_Excerpt provided_
►

Despite the increasing visibility of alternate video games and the diverse people making them, there is still an emphasis on escapist simulacrum in popular criticism and marketing. Studios and firms sell experiences that feel “real,” beyond the artificial worlds of games past. They may not be talking about pure polygon counts, as an embarrassing David Cage did in 2013, but they are talking about dynamic breathing, realistic kissing, rope physics, and motion capture. All things to make games better, more emotional, more thrilling. Video games vanish, kill, and stop time. Every game is a single moment, a continuous, immersive reality to be swept up in. They are more real, more able to make us escape, than ever before.

This is a bald-faced lie of capital. That lie has only become more hollow as the leap from console generation to console generation has become less dramatic and as exploitative labor practices continue to permeate the industry. But it’s always been a lie. All you had to do to prove it wrong is play older games, especially in their flaws, unrealities, and inconveniences. For example, Final Fantasy is largely remembered as a first stab at a series that wouldn’t really find its identity until FF4. The most reductive way to describe it is: “what if Dragon Quest had four protagonists instead of one?” It establishes the warriors of light, the sacred crystals, and evil elementals that would become stables of future entries in the series. It’s a classic JRPG, worth revisiting for the curious, but best left alone by most players. None of this is unfair or inaccurate, but Final Fantasy subverts expectations. It’s a game that speaks to the heart of the medium’s ability to make something beyond its code and beyond the material.

◄

_What you will do_
According to the excerpt on realism in video games, what did the Final Fantasy series not really find until FF4?

_Recorded data_
►

0.2299], ["N", 1.0, 0.3333, 0.2299], ["H", 0.3333, 1.0, 0.2512], ["H", 0.1667, 0.1667, 0.2512], ["H", 0.3333, 0.5, 0.2512], ["H", 0.5, 0.8333, 0.2512], ["H", 0.6667, 0.6667, 0.2512], ["H", 0.6667, 0.1667, 0.2512], ["H", 0.8333, 0.5, 0.2512], ["H", 0.0, 0.8333, 0.2512], ["H", 1.0, 0.3333, 0.2512], ["O", 0.2909, 0.5232, 0.7241], ["B", 0.4693, 0.7837, 0.7873], ["N", 0.8683, 0.5253, 0.6747], ["B", 0.7416, 0.9724, 0.6737], ["Al", 0.8863, 0.2716, 0.904], ["Al", 0.3239, 0.6818, 0.8928], ["N", 0.4682, 0.9809, 0.9618], ["N", 0.1609, 0.084, 0.7535], ["Al", 0.2214, 0.3813, 0.9199], ["B", 0.2233, 0.832, 0.6916], ["O", 0.8357, 0.0967, 0.7604], ["O", 0.8468, 0.6104, 0.8013], ["N", 0.4582, 0.3083, 0.8639], ["O", 0.4035, 0.4866, 0.9091], ["B", 0.6208, 0.1509, 0.8853], ["N", 0.0811, 0.1151, 0.6644], ["N", 0.1652, 0.4414, 0.7672], ["B", 0.8355, 0.8354, 0.7683], ["N", 0.7004, 0.7193, 0.772], ["B", 0.8276, 0.1885, 0.7781], ["N", 0.444, 0.2015, 0.9647], ["O", 0.9369, 0.9482, 0.6272], ["B", 0.5998, 0.6784, 0.7937], ["Al", 0.5199, 0.0142, 0.6893], ["Al", 0.7728, 0.7816, 0.6382], ["O", 0.6621, 0.2925, 0.8838], ["B", 0.2148, 0.1792, 0.6783], ["N", 0.5859, 0.8957, 0.6746], ["Al", 0.5102, 0.8578, 0.638], ["O", 0.7176, 0.6384, 0.7237], ["N", 0.3384, 0.6899, 0.6271], ["Al", 0.3559, 0.2872, 0.8306], ["B", 0.5993, 0.3622, 0.8726], ["B", 0.1302, 0.1332, 0.7279], ["B", 0.9982, 0.5583, 0.7484], ["O", 0.7251, 0.3714, 0.8207], ["B", 0.0337, 0.404, 0.78], ["N", 0.013, 0.1533, 0.7229], ["B", 0.7886, 0.5867, 0.7392], ["N", 0.8167, 0.9432, 0.9222], ["N", 0.3252, 0.0146, 0.9258], ["O", 0.0823, 0.5361, 0.7284], ["N", 0.466, 0.6517, 0.7797], ["Al", 0.8298, 0.8128, 0.7081], ["N", 0.4808, 0.8347, 0.9095], ["Al", 0.6379, 0.186, 0.8142], ["O", 0.6182, 0.6574, 0.8903], ["N", 0.4963, 0.8819, 0.7652], ["O", 0.4684, 0.8108, 0.8151], ["O", 0.3452, 0.6803, 0.9633], ["N", 0.2588, 0.3525, 0.9582], ["B", 0.2282, 0.0677, 0.9213], ["N", 0.0799, 0.5321, 0.9597], ["Al", 0.7858, 0.4256, 0.7849], ["O", 0.8423, 0.32, 0.7013], ["N", 0.293, 0.2183, 0.9098], ["Al", 0.677, 0.9356, 0.897], ["O", 0.6131, 0.6718, 0.8215], ["O", 0.7079, 0.4606, 0.7544], ["B", 0.1817, 0.4982, 0.7401], ["Al", 0.0094, 0.2129, 0.6871], ["N", 0.8214, 0.8958, 0.6714], ["B", 0.525, 0.7552, 0.6912], ["N", 0.9632, 0.4786, 0.7726], ["N", 0.0802, 0.4097, 0.8397], ["N", 0.2326, 0.2801, 0.862], ["O", 0.6872, 0.0945, 0.8348], ["Al", 0.5422, 0.7572, 0.8409], ["Al", 0.3362, 0.4643, 0.7785], ["N", 0.9366, 0.87, 0.7913], ["N", 0.234, 0.1537, 0.7063], ["Al", 0.5225, 0.3437, 0.741], ["N", 0.3419, 0.9374, 0.6759], ["N", 0.9626, 0.7758, 0.6954], ["N", 0.9424, 0.6471, 0.7388], ["O", 0.5726, 0.3678, 0.7068], ["Al", 0.4463, 0.6036, 0.6382], ["Al", 0.8076, 0.5453, 0.8372], ["N", 0.2599, 0.0993, 0.8114], ["N", 0.6137, 0.7754, 0.6237], ["N", 0.7075, 0.5096, 0.8711], ["Al", 0.0199, 0.4871, 0.69], ["O", 0.3157, 0.4105, 0.8142], ["B", 0.7714, 0.0525, 0.8453], ["Al", 0.997, 0.1028, 0.9319], ["Al", 0.329, 0.9881, 0.6404], ["B", 0.3337, 0.2664, 0.88], ["B", 0.0231, 0.4873, 0.8473], ["N", 0.4199, 0.436, 0.6232], ["N", 0.4505, 0.0743, 0.8018], ["B", 0.2318, 0.8166, 0.8533], ["N", 0.8527, 0.6883, 0.9042], ["O", 0.3255, 0.3011, 0.6654], ["N", 0.7203, 0.1207, 0.8978], ["Al", 0.8682, 0.8897, 0.8532], ["N", 0.8223, 0.1198, 0.6756], ["N", 0.9074, 0.0749, 0.9667], ["N", 0.7089, 0.2106, 0.7776], ["Al", 0.167, 0.6757, 0.6391], ["Al", 0.3719, 0.293, 0.9433], ["B", 0.3115, 0.9932, 0.8164], ["N", 0.1895, 0.8547, 0.7196], ["N", 0.2455, 0.7804, 0.8794], ["Al", 0.4954, 0.8428, 0.9473], ["B", 0.4132, 0.0621, 0.9498], ["N", 0.1208, 0.6943, 0.6769], ["B", 0.9783, 0.2673, 0.8257], ["N", 0.9505, 0.2748, 0.7972], ["Al", 0.5779, 0.1958, 0.6379], ["N", 0.0112, 0.5356, 0.6234], ["N", 0.4556, 0.6258, 0.6759], ["B", 0.0492, 0.5023, 0.9298], ["N", 0.3998, 0.6094, 0.866], ["Al", 0.5353, 0.0669, 0.7632], ["B", 0.4749, 0.5764, 0.888], ["Al", 0.882, 0.5468, 0.8906], ["B", 0.5341, 0.8766, 0.7369], ["B", 0.9628, 0.9954, 0.656], ["B", 0.7697, 0.2082, 0.6827], ["N", 0.0922, 0.0041, 0.9336], ["N", 0.6369, 0.1962, 0.6737], ["N", 0.5481, 0.7714, 0.721], ["N", 0.9237, 0.1445, 0.844], ["B", 0.3795, 0.3097, 0.639], ["O", 0.8756, 0.7506, 0.8373], ["B", 0.8894, 0.7471, 0.8085], ["Al", 0.3819, 0.9349, 0.8987], ["N", 0.962, 0.5557, 0.8558], ["Al", 0.2605, 0.4471, 0.8462], ["O", 0.1908, 0.8445, 0.6233], ["N", 0.3915, 0.1838, 0.629], ["O", 0.7069, 0.3467, 0.6217], ["Al", 0.7131, 0.3765, 0.6918], ["N", 0.2311, 0.8657, 0.8287], ["B", 0.7819, 0.9468, 0.9508], ["N", 0.7083, 0.9069, 0.858], ["Al", 0.5576, 0.64, 0.7449], ["O", 0.474, 0.3132, 0.7989], ["N", 0.0395, 0.2485, 0.9077], ["N", 0.1129, 0.399, 0.6785], ["O", 0.4495, 0.446, 0.7521], ["N", 0.9255, 0.4447, 0.9146], ["Al", 0.1085, 0.0217, 0.7875], ["N", 0.8673, 0.9121, 0.7415], ["N", 0.799, 0.6444, 0.625], ["B", 0.9742, 0.6722, 0.6803], ["Al", 0.2733, 0.046, 0.7305], ["Al", 0.0511, 0.1579, 0.8725], ["O", 0.4469, 0.1536, 0.7461], ["N", 0.0036, 0.9784, 0.8774], ["B", 0.7229, 0.6223, 0.8896], ["B", 0.4032, 0.1746, 0.7984], ["O", 0.4929, 0.0588, 0.8756], ["Al", 0.8485, 0.5176, 0.6361], ["N", 0.6522, 0.8567, 0.9637], ["B", 0.9056, 0.0586, 0.7418], ["B", 0.2218, 0.5925, 0.9499], ["N", 0.2013, 0.5507, 0.9205], ["Al", 0.2923, 0.4829, 0.6895], ["Al", 0.9457, 0.877, 0.9094], ["O", 0.5569, 0.0057, 0.7245], ["B", 0.0364, 0.7674, 0.7203], ["N", 0.5051, 0.0138, 0.6243]]}, "definitions": "The barrier for holes is the channel's valence edge less the insulator's, and that for electrons is the insulator's conduction edge less the channel's. By our own rule, the glass's valence edge passes over one filled level for every 20 anions, which in oxides usually puts it 0.2 to 0.7 eV under the highest, and with nitrogen can put it further. Its conduction edge passes over up to as many empty levels that are spread over fewer than ten atoms.", "run_times": ["r²SCAN and HSE06 on the channel's crystal (4 atoms): 11 s on 16 vCPUs (Intel Xeon).", "melt, quench and vibrations of the glass with PET-MAD, 6 runs (139 atoms): 1,760 to 4,435 s each on 4 vCPUs (AMD EPYC, Intel Xeon).", "r²SCAN relaxation of the glass in the DFT code, 6 runs (139 atoms): 171 to 433 s each on 16 vCPUs (AMD EPYC, Intel Xeon).", "levels of the glass in the DFT code, once with HSE06 and twice with dielectric-dependent PBE0, 6 runs (139 atoms): 123 to 656 s each on 16 vCPUs (AMD EPYC, Intel Xeon).", "melt and quench of the insulator on the channel with PET-MAD, 10 runs (331 atoms): 2,403 to 5,247 s each on 16 vCPUs (AMD EPYC).", "r²SCAN relaxation of the stack in the DFT code, 10 runs (421 atoms): 452 to 1,083 s each on 16 vCPUs (AMD EPYC, Intel Xeon)."]}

◄

_Result of this exercise_
Its identity.